What you will do:
Answer these from the patch on euphonic/spectra.py:
1. On what date was it sent, according to the Date line?
2. How many insertions and how many deletions does it list?
3. Which base class does the changed line add to SpectrumCollectionMixin?

Page extract Block Start

From 70134272658542c61148cbaaec10ee3060bf216e Mon Sep 17 00:00:00 2001
From: "Adam J. Jackson" <a.j.jackson@physics.org>
Date: Fri, 12 Jul 2024 15:00:10 +0100
Subject: [PATCH] More refactoring in preparation for Spectrum2DCollection

---
 euphonic/spectra.py | 325 ++++++++++++++++++++++++++------------------
 1 file changed, 195 insertions(+), 130 deletions(-)

diff --git a/euphonic/spectra.py b/euphonic/spectra.py
index b3099f143..ce7589ca0 100644
--- a/euphonic/spectra.py
+++ b/euphonic/spectra.py
@@ -672,7 +672,7 @@ def broaden(self: T, x_width,
 Metadata = Dict[str, Union[str, int, LineData]]
 
 
-class SpectrumCollectionMixin:
+class SpectrumCollectionMixin(ABC):
     """Help a collection of spectra work with "line_data" metadata file
 
     This is a Mixin to be inherited by Spectrum collection classes
@@ -689,23 +689,124 @@ class SpectrumCollectionMixin:
       for multi-line plots of Spectrum1DCollection and then applied to other
       purposes.

Page extract Block End
Exercise data Block Start

First-principles data

crystal	system	theory	remark	fault energy [mJ/m²]
intrinsic fault in the stacking of the (111) planes of a random zincblende Ga0.5In0.5Sb alloy	no segregation	HSE06 on r2SCAN geometries	the same calculation in r2SCAN missed its lab check	35.3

Exercise data Block End

Task output:
1. Fri, 12 Jul 2024
2. 195 insertions and 130 deletions
3. ABC